MELBOURNE, Australia — Novak Djokovic reached his fifth Australian Open final with a five-set win over defending champion Stan Wawrinka that fell flat compared with their previous encounters at Melbourne Park.
The top-ranked Djokovic finished over the top of Wawrinka in a seesawing 7-6 (1), 3-6, 6-4, 4-6, 6-0 win on Friday night to set up a final against longtime friend and rival Andy Murray, a player he has beaten twice in the championship match in Australia.
Djokovic has a 100 percent winning record in finals at Melbourne Park, claiming his first Grand Slam title here in 2008 and winning three straight years from 2011 before his run was ended in the quarterfinals last year by Wawrinka.
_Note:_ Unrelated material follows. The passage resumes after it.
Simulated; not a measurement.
{"formula": "MnInTeO6", "space_group": "Pc", "property": "phonon spectrum", "method": {"name": "harmonic phonons by finite displacements in r²SCAN+U", "program": "Our DFT code for the forces and phonopy 4.13 for the interpolation, with our own scripts for the force constants and sums", "known_error": "In our tests of r²SCAN, 11 of 136 crystals with a measured structure had an imaginary mode, and in 7 crystals whose lowest mode was at 20i to 73i cm⁻¹, VASP's lay within 9 cm⁻¹ of it."}, "notes": ["The force constants are from frozen waves at 8 distinct wavevectors, on a superlattice that is at least 9 Å across.", "The LO–TO splitting is from Born charges and ε∞ found by perturbation theory in our DFT code with PBEsol+U, on the crystal as relaxed in PBEsol+U, with a U of 3.9 eV on Mn, so the longitudinal modes and the highest frequency are less sure than the rest.", "The optical frequencies at Γ are without the shift of the longitudinal modes.", "The zone's boundary is listed only where a wave doubles the cell.", "The dispersion's lines are in the reciprocal axes of the conventional cell, and run from Γ up to the wave that doubles the primitive cell. A point with * is interpolated, which is least sure for the lowest branches, and can make a real mode imaginary. At ζ = 0 the longitudinal modes have their shift for that direction. On a superlattice under 10 Å across, a low mode with * can be off by half or more, as one was in our test of HfVGe.", "A negative frequency is an imaginary one.", "Wavevectors q are in the reciprocal axes of the conventional cell.", "The values leave out spin–orbit coupling.", "The remaining notes are on the crystal's structure and ground state.", "In our tests on oxides, the gap in r²SCAN with a U missed measured ones by 0.5 eV on average, and was about as often too wide as too narrow.", "r²SCAN+U can choose the wrong magnetic order, or give one to a crystal that really has none.", "With a U, an order of the d orbitals can distort a crystal far more than it really does."], "caution": "Some of these results are doubtful; see the notes after them.", "structure": {"cell": {"a": 4.721, "b": 4.724, "c": 10.329, "beta": 115.04}, "sites": [["Mn", "2a", 0, 0.2396, 0], ["In", "2a", 0.3366, 0.2671, 0.3326], ["Te", "2a", 0.6701, 0.2392, 0.666], ["O", "2a", 0.016, 0.4121, 0.8322], ["O", "2a", 0.3342, 0.0458, 0.5136], ["O", "2a", 0.3824, 0.4753, 0.1626], ["O", "2a", 0.6484, 0.0468, 0.8238], ["O", "2a", 0.7286, 0.4389, 0.5169], ["O", "2a", 0.9615, 0.0546, 0.1574]], "relaxed_in": "r²SCAN+U (U = 1.7 eV on Mn)", "starting_structure": "a calculated one from the Alexandria database"}, "values": {"has_imaginary_modes": true, "most_imaginary_frequency_cm-1": -27, "most_imaginary_at": "q = (0, 1/2, 0)", "highest_frequency_cm-1": 771, "optical_frequencies_at_gamma_cm-1": [96, 96, 102, 131, 137, 149, 162, 176, 177, 219, 238, 240, 247, 254, 260, 264, 275, 283, 286, 291, 296, 298, 319, 326, 336, 380, 389, 420, 428, 429, 461, 463, 490, 500, 520, 531, 547, 562, 577, 578, 596, 597, 600, 619, 634, 638, 655, 714, 720, 757, 770], "highest_longitudinal_frequency_at_gamma_cm-1": 771, "frequencies_at_zone_boundary_cm-1": {"q = (0, 1/2, 0)": [-27, 58, 102, 112, 129, 138, 154, 155, 161, 162, 172, 177, 199, 200, 223, 226, 234, 242, 253, 261, 272, 286, 294, 297, 305, 308, 338, 348, 352, 357, 386, 396, 431, 452, 467, 483, 501, 510, 519, 519, 525, 539, 589, 594, 612, 626, 638, 649, 683, 695, 728, 742, 758, 767], "q = (1/2, 0, 0)": [-24, 62, 117, 119, 133, 134, 148, 156, 157, 163, 170, 178, 194, 211, 219, 233, 236, 244, 255, 256, 272, 273, 283, 298, 304, 310, 340, 347, 353, 361, 389, 394, 430, 455, 472, 480, 497, 508, 517, 520, 527, 546, 591, 601, 617, 622, 634, 640, 694, 698, 723, 726, 763, 770], "q = (0, 1/2, 1/2)": [39, 39, 117, 117, 134, 134, 152, 152, 157, 157, 177, 177, 203, 203, 226, 226, 240, 240, 257, 257, 267, 267, 288, 288, 309, 309, 348, 348, 357, 357, 387, 387, 440, 440, 476, 476, 507, 507, 523, 523, 533, 533, 593, 593, 617, 617, 641, 641, 690, 690, 737, 737, 760, 760], "q = (1/2, 0, 1/2)": [40, 40, 107, 107, 135, 135, 154, 154, 164, 164, 171, 171, 200, 200, 221, 221, 241, 241, 261, 261, 283, 283, 291, 291, 306, 306, 346, 346, 353, 353, 394, 394, 450, 450, 462, 462, 510, 510, 518, 518, 532, 532, 598, 598, 616, 616, 641, 641, 693, 693, 725, 725, 768, 768], "q = (0, 0, 1/2)": [59, 59, 65, 65, 125, 125, 129, 129, 142, 142, 180, 180, 204, 204, 241, 241, 257, 257, 270, 270, 285, 285, 298, 298, 322, 322, 331, 331, 385, 385, 429, 429, 456, 456, 492, 492, 526, 526, 552, 552, 577, 577, 595, 595, 605, 605, 634, 634, 662, 662, 721, 721, 766, 766], "q = (1/2, 1/2, 0)": [85, 86, 100, 101, 134, 135, 147, 170, 186, 192, 196, 203, 211, 214, 219, 223, 237, 242, 250, 253, 257, 267, 302, 305, 310, 324, 337, 338, 377, 378, 419, 428, 438, 440, 473, 473, 510, 514, 522, 523, 529, 532, 601, 602, 605, 606, 622, 626, 686, 694, 733, 734, 763, 763], "q = (1/2, 1/2, 1/2)": [86, 86, 95, 95, 117, 117, 153, 153, 174, 174, 205, 205, 219, 219, 238, 238, 246, 246, 257, 257, 273, 273, 299, 299, 305, 305, 336, 336, 377, 377, 416, 416, 452, 452, 468, 468, 514, 514, 520, 520, 531, 531, 599, 599, 607, 607, 625, 625, 690, 690, 733, 733, 763, 763]}, "dispersion_cm-1": {"(ζ, 0, 0)": {"ζ = 0": [0, 0, 0, 96, 96, 102, 131, 138, 149, 162, 177, 182, 219, 240, 240, 247, 254, 264, 266, 277, 283, 291, 293, 296, 303, 323, 326, 350, 380, 389, 422, 428, 461, 462, 478, 490, 500, 521, 535, 547, 562, 577, 578, 597, 600, 601, 634, 638, 655, 678, 720, 722, 760, 770], "ζ = 1/4*": [49, 57, 102, 105, 113, 126, 130, 136, 149, 164, 173, 175, 209, 212, 238, 241, 249, 261, 263, 271, 275, 284, 293, 294, 304, 317, 326, 347, 373, 373, 397, 414, 442, 454, 473, 485, 499, 519, 527, 527, 531, 557, 583, 601, 613, 620, 636, 637, 688, 689, 716, 723, 761, 771], "ζ = 1/2": [-24, 62, 117, 119, 133, 134, 148, 156, 157, 163, 170, 178, 194, 211, 219, 233, 236, 244, 255, 256, 272, 273, 283, 298, 304, 310, 340, 347, 353, 361, 389, 394, 430, 455, 472, 480, 497, 508, 517, 520, 527, 546, 591, 601, 617, 622, 634, 640, 694, 698, 723, 726, 763, 770]}, "(0, ζ, 0)": {"ζ = 0": [0, 0, 0, 96, 97, 102, 133, 137, 149, 164, 176, 185, 219, 238, 243, 248, 254, 260, 268, 275, 284, 286, 295, 298, 303, 319, 336, 365, 380, 389, 420, 429, 431, 463, 463, 498, 499, 521, 531, 547, 566, 577, 579, 596, 598, 616, 619, 634, 643, 702, 714, 736, 757, 771], "ζ = 1/4*": [47, 67, 97, 104, 108, 124, 126, 134, 151, 164, 172, 176, 218, 225, 236, 240, 247, 255, 262, 268, 278, 285, 294, 296, 309, 318, 322, 357, 369, 380, 396, 408, 431, 453, 468, 487, 500, 516, 524, 525, 537, 556, 586, 593, 613, 615, 636, 653, 667, 694, 719, 739, 757, 770], "ζ = 1/2": [-27, 58, 102, 112, 129, 138, 154, 155, 161, 162, 172, 177, 199, 200, 223, 226, 234, 242, 253, 261, 272, 286, 294, 297, 305, 308, 338, 348, 352, 357, 386, 396, 431, 452, 467, 483, 501, 510, 519, 519, 525, 539, 589, 594, 612, 626, 638, 649, 683, 695, 728, 742, 758, 767]}, "(0, 0, ζ)": {"ζ = 0": [0, 0, 0, 96, 96, 102, 131, 137, 149, 162, 176, 177, 219, 239, 240, 247, 254, 261, 264, 275, 283, 287, 291, 296, 299, 325, 326, 339, 380, 389, 423, 428, 461, 463, 487, 490, 521, 531, 543, 562, 577, 578, 595, 597, 600, 602, 633, 638, 653, 655, 720, 720, 759, 770], "ζ = 1/4*": [32, 32, 67, 86, 86, 109, 133, 139, 152, 158, 178, 179, 199, 229, 242, 247, 247, 261, 266, 274, 285, 287, 296, 298, 307, 325, 326, 337, 382, 388, 425, 429, 458, 459, 489, 491, 522, 530, 546, 559, 577, 577, 595, 595, 603, 603, 634, 636, 657, 659, 720, 721, 761, 769], "ζ = 1/2": [59, 59, 65, 65, 125, 125, 129, 129, 142, 142, 180, 180, 204, 204, 241, 241, 257, 257, 270, 270, 285, 285, 298, 298, 322, 322, 331, 331, 385, 385, 429, 429, 456, 456, 492, 492, 526, 526, 552, 552, 577, 577, 595, 595, 605, 605, 634, 634, 662, 662, 721, 721, 766, 766]}}, "density_of_states": {"bin_width_cm-1": 40, "percent_of_modes": [0, 2, 5, 8, 7, 6, 10, 8, 5, 5, 3, 5, 5, 6, 4, 6, 2, 4, 4, 3], "percent_imaginary": "<0.1"}, "mean_frequency_cm-1": null, "zero_point_energy_meV_per_atom": null, "vibrational_entropy_J_per_K_mol_atoms": null, "isochoric_heat_capacity_J_per_K_mol_atoms": null}, "ground_state": {"method": "r²SCAN+U", "program": "our DFT code", "energy_above_hull_meV_per_atom": 36, "magnetic_order": "antiferromagnetic", "kind_of_order_is_decided_in_this_method": false}, "notes_on_the_results": {"notes": ["There are imaginary modes at 2 of the 8 wavevectors that were calculated. The lowest calculated mode is 27i cm⁻¹ at q = (0, 1/2, 0). It has 58% of its kinetic energy on O, 24% on Te and 11% on In. O moves furthest. So the crystal would distort at 0 K, unless zero-point motion prevents it. Heat can make such a structure stable, which harmonic phonons can't show.", "The sums over the modes don't count as values, since they need every mode to be real. With every imaginary mode taken as a real one of the same size, the sums over the zone give a mean frequency of 380 cm⁻¹, a zero-point energy of 70.6 meV per atom, and at 298 K an entropy of 18.0 and a heat capacity of 18.5 J/(K·mol of atoms). The lowest gap in the spectrum runs from 702 to 714 cm⁻¹.", "The forces are those of its calculated antiferromagnetic order at 0 K.", "Its d or f orbitals are ordered, and how its modes split depends on which of their states the search found.", "The remaining notes are on the crystal's structure and ground state.", "The crystal's relaxation began in space group P4_2nm with 18 atoms in the primitive cell, and didn't keep that symmetry.", "The magnetic order is undecided, since the lowest states are too close to rank with confidence.", "The gap depends on the order: in r²SCAN+U and on the same k-points, another state, with a net moment of 4.0 μB per formula unit, has a gap that is 0.05 eV narrower."]}, "run_times": {"this_property": ["Our DFT code, r²SCAN+U single point, 245 runs (spin-polarised): from 94 s (36 atoms, 144 k-points) to 5.5 min (72 atoms, 72 k-points) on 16 vCPUs (AMD EPYC), summing to 14 h.", "Our DFT code, PBEsol+U single point, 5 runs (spin-polarised): from 18 s (36 atoms, 24 k-points) to 72 s (36 atoms, 96 k-points) on 16 vCPUs (AMD EPYC), summing to 3.2 min.", "Our DFT code, PBEsol+U search for the lowest filling of the orbitals (36 atoms, 6 k-points, spin-polarised, light settings): 43 s on 4 vCPUs (AMD EPYC).", "Our DFT code, PBEsol+U relaxation (36 atoms, 54 k-points, spin-polarised, 7 steps): 1.8 min on 16 vCPUs (AMD EPYC).", "Our DFT code, PBEsol+U single point with band energies, 3 runs (18 atoms, 180 k-points, spin-polarised): from 23 s (bands at 30 k-points) to 56 s (bands at 262 k-points) on 16 vCPUs (AMD EPYC), summing to 1.9 min.", "Our DFT code, PBEsol+U DFPT permittivity and Born charges with their ground state (18 atoms, 120 k-points, further k-points of its own for the field's response, spin-polarised): 2.8 min on 16 vCPUs (AMD EPYC).", "phonopy, phonon spectrum and thermal properties from given force constants (18 atoms): 13 s on 4 vCPUs (Intel Xeon).", "phonopy, phonon density of states from given force constants (18 atoms): 5 s on 4 vCPUs (Intel Xeon).", "phonopy, phonon dispersion from given force constants (18 atoms): 1 s on 4 vCPUs (Intel Xeon).", "Together these used 225 vCPU-hours."]}}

"As it was the case last two years, we played five sets. I was ready for the battle," Djokovic said. "We pushed each other to the limit."
The previous three Grand Slam meetings between Djokovic and Wawrinka had gone five sets, including two at the Australian Open that lasted a combined nine hours. The Serbian player has now won 17 of their 20 career matches.
Djokovic won 12-10 in the fifth in the fourth round in 2013 that lasted five hours and two minutes — the fourth-longest match in Australian Open history — and Wawrinka won 9-7 in the fifth in the quarterfinals last year.
He now shares the record with Roger Federer and Stefan Edberg for reaching the most Australian finals in the Open era — Federer won four of his five and Edberg won twice.
Wawrinka made his career breakthrough here last year, when he beat Djokovic, Tomas Berdych and Rafael Nadal to claim his first Grand Slam title, but he hadn't been past the quarterfinals at a major since his return to Melbourne Park.
At times he got on top of Djokovic, who looked lethargic at times and didn't realize after winning the third set that he'd taken a 2-1 lead. But Djokovic kept his composure in the 3-hour, 30-minute match as Wawrinka blasted 42 winners but offset that with 69 unforced errors. The momentum shifted suddenly in three of the five sets, with both players struggling to turn service breaks into big leads.
"I think I played well up two sets to one and a break and then played a couple of loose games," Djokovic said. "I allowed him to come back into the match and Stan is a quality player and he knows how to get into the court and use his opportunities."
Sixth-seeded Murray, who has lost three Australian Open finals, moved into the championship match with a fiery four-set win over No. 7 Tomas Berdych on Thursday night.